◆ Exercise description ◆
Scan the lines below for "Band" and copy the matches.

Items from a dataset:
▶

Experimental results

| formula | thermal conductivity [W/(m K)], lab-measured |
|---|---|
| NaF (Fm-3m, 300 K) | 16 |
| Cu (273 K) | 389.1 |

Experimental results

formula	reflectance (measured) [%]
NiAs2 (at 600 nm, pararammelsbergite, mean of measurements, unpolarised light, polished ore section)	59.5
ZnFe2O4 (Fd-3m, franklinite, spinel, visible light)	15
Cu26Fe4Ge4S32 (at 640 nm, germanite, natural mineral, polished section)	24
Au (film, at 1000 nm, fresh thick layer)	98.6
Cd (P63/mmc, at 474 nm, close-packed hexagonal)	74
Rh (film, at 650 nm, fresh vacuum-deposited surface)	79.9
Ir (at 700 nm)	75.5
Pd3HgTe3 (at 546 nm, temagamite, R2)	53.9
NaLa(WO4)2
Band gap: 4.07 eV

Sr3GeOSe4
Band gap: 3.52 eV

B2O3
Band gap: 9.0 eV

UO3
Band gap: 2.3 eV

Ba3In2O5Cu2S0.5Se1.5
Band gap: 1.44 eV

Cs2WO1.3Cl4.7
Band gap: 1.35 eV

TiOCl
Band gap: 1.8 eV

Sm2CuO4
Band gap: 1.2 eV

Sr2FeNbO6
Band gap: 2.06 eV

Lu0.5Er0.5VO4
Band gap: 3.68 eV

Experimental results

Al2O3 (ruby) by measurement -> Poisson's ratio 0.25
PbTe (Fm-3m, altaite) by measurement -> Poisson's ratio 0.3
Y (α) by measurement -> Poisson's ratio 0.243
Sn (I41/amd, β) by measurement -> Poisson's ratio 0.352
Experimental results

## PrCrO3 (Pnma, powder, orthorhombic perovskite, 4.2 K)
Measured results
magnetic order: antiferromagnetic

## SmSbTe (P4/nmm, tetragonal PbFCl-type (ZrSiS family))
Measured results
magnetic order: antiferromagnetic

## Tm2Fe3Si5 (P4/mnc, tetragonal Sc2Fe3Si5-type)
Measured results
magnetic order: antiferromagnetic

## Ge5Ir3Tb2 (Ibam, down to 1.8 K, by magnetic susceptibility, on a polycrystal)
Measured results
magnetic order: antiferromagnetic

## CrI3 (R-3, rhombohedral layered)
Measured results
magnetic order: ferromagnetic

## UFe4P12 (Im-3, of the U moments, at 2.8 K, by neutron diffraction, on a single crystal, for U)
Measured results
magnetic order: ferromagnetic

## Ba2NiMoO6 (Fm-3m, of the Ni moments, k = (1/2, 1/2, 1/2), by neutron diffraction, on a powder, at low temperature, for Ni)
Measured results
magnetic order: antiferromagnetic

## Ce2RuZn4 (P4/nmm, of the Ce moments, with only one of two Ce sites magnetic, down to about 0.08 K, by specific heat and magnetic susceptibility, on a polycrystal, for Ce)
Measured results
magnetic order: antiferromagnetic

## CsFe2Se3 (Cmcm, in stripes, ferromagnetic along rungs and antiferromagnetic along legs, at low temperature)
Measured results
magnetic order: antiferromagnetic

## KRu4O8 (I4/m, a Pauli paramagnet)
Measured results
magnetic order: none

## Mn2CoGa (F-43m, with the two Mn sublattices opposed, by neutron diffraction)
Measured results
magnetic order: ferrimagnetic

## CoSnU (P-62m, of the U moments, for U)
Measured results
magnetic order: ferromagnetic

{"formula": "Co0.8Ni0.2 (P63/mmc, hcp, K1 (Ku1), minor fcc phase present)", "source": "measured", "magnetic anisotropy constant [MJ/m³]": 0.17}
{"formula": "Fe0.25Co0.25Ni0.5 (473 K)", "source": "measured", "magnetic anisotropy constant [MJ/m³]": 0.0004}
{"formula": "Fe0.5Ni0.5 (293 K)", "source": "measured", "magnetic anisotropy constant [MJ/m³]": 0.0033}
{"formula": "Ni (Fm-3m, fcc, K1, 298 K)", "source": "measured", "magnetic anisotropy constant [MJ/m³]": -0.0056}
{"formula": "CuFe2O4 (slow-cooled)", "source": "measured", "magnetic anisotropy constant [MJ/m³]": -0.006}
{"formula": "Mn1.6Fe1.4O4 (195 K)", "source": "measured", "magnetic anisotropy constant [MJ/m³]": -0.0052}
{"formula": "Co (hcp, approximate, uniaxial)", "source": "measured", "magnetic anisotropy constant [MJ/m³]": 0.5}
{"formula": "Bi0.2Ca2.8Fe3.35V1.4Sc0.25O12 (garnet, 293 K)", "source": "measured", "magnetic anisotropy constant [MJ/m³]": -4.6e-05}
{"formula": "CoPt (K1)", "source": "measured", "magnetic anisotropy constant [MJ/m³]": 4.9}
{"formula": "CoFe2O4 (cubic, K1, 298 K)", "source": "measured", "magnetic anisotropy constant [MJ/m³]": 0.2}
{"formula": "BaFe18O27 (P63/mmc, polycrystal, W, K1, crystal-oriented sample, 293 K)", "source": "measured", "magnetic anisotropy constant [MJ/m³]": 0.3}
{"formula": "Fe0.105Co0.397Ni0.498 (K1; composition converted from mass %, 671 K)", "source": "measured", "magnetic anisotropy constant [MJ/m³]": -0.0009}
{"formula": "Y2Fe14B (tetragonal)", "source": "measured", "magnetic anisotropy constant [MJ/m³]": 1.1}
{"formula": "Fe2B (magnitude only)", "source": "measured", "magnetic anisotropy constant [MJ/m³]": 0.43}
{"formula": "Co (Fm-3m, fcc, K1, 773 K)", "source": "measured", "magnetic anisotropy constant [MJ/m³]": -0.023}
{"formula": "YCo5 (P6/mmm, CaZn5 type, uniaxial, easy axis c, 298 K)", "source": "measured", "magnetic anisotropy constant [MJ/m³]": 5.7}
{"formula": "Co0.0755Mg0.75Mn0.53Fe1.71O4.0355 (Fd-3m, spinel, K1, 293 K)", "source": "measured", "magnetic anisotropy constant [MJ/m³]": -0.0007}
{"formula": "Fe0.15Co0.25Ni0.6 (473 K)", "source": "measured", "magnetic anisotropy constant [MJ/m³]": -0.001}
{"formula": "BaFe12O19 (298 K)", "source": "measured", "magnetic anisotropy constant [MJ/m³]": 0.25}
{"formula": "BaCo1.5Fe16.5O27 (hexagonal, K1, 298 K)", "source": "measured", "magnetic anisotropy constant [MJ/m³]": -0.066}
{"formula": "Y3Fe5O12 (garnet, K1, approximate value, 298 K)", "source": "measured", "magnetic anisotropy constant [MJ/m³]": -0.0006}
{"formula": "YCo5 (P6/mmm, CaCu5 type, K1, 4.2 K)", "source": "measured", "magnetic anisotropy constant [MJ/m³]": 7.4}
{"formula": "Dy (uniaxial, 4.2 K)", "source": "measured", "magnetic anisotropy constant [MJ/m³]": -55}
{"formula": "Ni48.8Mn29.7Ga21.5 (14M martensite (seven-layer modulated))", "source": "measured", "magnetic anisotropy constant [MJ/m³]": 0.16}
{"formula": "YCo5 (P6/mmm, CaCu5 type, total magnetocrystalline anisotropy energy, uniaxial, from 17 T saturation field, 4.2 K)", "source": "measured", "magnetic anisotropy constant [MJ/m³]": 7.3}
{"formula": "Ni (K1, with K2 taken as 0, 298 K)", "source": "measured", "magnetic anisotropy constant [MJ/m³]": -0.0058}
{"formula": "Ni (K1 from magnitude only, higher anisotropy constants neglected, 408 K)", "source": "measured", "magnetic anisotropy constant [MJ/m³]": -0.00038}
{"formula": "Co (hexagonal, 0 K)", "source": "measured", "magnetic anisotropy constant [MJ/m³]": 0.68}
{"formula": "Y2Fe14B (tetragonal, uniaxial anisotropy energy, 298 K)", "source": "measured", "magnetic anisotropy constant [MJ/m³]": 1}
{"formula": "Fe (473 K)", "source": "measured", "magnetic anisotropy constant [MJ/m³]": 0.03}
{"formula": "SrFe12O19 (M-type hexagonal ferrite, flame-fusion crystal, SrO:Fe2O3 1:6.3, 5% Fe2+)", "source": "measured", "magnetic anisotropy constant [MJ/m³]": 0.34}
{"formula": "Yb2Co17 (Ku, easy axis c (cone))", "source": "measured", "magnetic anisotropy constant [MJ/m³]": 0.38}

◀

◆ Answer section ◆
Band gap: 4.07 eV
Band gap: 3.52 eV
Band gap: 9.0 eV
Band gap: 2.3 eV
Band gap: 1.44 eV
Band gap: 1.35 eV
Band gap: 1.8 eV
Band gap: 1.2 eV
Band gap: 2.06 eV
Band gap: 3.68 eV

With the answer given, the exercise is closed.